Fears of parking loss

While much of the project’s design is meant to slow down traffic, that is precisely why some in the adjacent residential neighborhoods opposed earlier versions of the project. Kelly Waggonner, who lives in Talmadge and sits on the area planning group, said she and her neighbors feared slower traffic and losses to parking on El Cajon Boulevard would divert more vehicles to their residential streets.

"It's not safe for our neighbors, our pedestrians, our bicyclists, our children, our pets, to have to be sharing what should be neighborhood streets with 20,000 to 25,000 cars a day," she said. "We expect and anticipate that this area of San Diego is going to grow substantially. With more housing and with more density come more cars, and comes the need to make sure that traffic flows properly."

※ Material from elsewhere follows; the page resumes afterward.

Simulation summary

When the vapor-phase ligand metathesis of Rh(CH2CHCH2)3 with BCl3 giving Rh(CH2CHCH2)2Cl and BCl2CH2CHCH2 is calculated with PBE0-D3(BJ)//ωB97X-D3(BJ) (remark: not checked against measurements), the transition-state enthalpy at 298 K (relative to the separated reactants, singlet path, step 1 of 2) is -15.5 kJ/mol. When a C atom (bonded to 3 H and C; one of 2 alike) of gaseous diethoxy(methyl)silane (SiHMe(OEt)2) (single molecule in vacuum) is calculated with r2SCAN on r2SCAN+rVV10 geometries, the Bader charge of C (ground state) is 0.07 e and the Bader charge of C (with the core hole, counting its charge) is -1.11 e. When a vacancy of Si in HfSiO4 [I41/amd] (charge 0, spin 1, about C1 symmetry) is calculated with HSE06 (remark: such values missed their lab check; a lower, rearranged state exists; the state is in doubt; not corrected for spin contamination), the zero-field splitting D (spin-spin part only) is 55133 MHz and the size of the zero-field splitting E (spin-spin part only) is 291 MHz. When the gas-phase dissociative electron attachment e⁻ + TiCpF2 → TiCpF⁻ + F is calculated with PBE0-D3(BJ)//ωB97X-D3(BJ) (remark: not checked against measurements; a ground state's spin is unsure), the thermochemical threshold energy at 0 K is 5.52 eV. We ran PBEsol + non-self-consistent spin-orbit coupling on rescaled r2SCAN geometries on a freestanding NW (wire axis ∥ [100], D = 1.01 nm) of W [Im-3m, cubic] (longitudinal transport at 300 K, 16 atoms per period) (remark: not checked against measurements) and found that its ballistic conductance is 10.6 G₀, its ballistic conductance per cross-sectional area is 1.03 ×10¹⁵ S/m², its ratio to the bulk's ballistic conductance per area is 1.15 and its ratio to the bulk's conductivity (at the same constant relaxation time) is 0.684. We ran r2SCAN+rVV10 on the 180° domain wall on the (21-30) plane in wurtzite Al0.954B0.046N (IDB* domain wall, kink-to-kink distance 2½ cells, step carried by the kinks already present, one random site decoration over 216 sites) and found that its mean bond length of Al (inside a domain) is 1.887 Å, its mean bond length of B (inside a domain) is 1.663 Å, its mean bond length of Al (at the wall) is 1.880 Å and its mean bond length of B (at the wall) is 1.652 Å. When interstitial O in amorphous In-Ga oxide (In:Ga = 1:2) (mean over sites, Fermi level at the conduction band minimum, against ½O2) is calculated with HISS (remark: a learned potential made the glass; not checked against measurements, and a related check on crystals missed), the formation energy (charge 0) is 0.95 eV and the formation energy (charge -2) is -2.29 eV. We ran r2SCAN+rVV10 on wz-Al0.75Sc0.25N with Ti and compensating vacancies on 12.5% and 4.17% of the cation lattice sites, respectively (cell and ions relaxed to zero stress, single Al28Sc12Ti6N48 SQS cell) (remark: not checked against measurements) and found that its lattice constant a is 3.299 Å and its lattice constant c is 4.776 Å.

Rudy Duran rides his bike through a lane shared with motorists on University Ave. in City Heights, Jan. 17, 2017.
Nicholas McVicker
Rudy Duran rides his bike through a lane shared with motorists on University Ave. in City Heights, Jan. 17, 2017.

Waggonner and other residents turned out in strong numbers at public presentations of the study to advocate for no loss in parking, and she said she was pleased to hear the city's final preferred alternative maintained most of the street parking on both sides of El Cajon Boulevard. Alyssa Muto, the deputy planning director who supervised the project, said she did not expect the redesign would cause a significant diversion of traffic to adjacent residential streets.

So of all the stakeholders, who is being asked to make the greatest sacrifice? Rudy Duran lives in City Heights and rides his bike to his job at a bike shop in North Park. He said while he tries to stick to quieter residential streets when biking around, sometimes large arterials like El Cajon Boulevard are unavoidable. He said the city's plans leave bicyclists behind.

"It's been my experience that the majority of people biking in City Heights are just working-class people who use department store bikes so they have an affordable means of transportation," Duran said. "For the city to have only about four to five blocks worth of bike lane seems like an enormous failure for these people. And it seems like the city doesn't really care about their safety."

Georgette Gomez, the newly-inaugurated City Council member representing City Heights and Talmadge, was elected last November on promises to "shake up city hall" and to invest more in alternative transportation. Her spokesman, Roberto Torres, said while the study would not please everyone, "It's a good step in the right direction."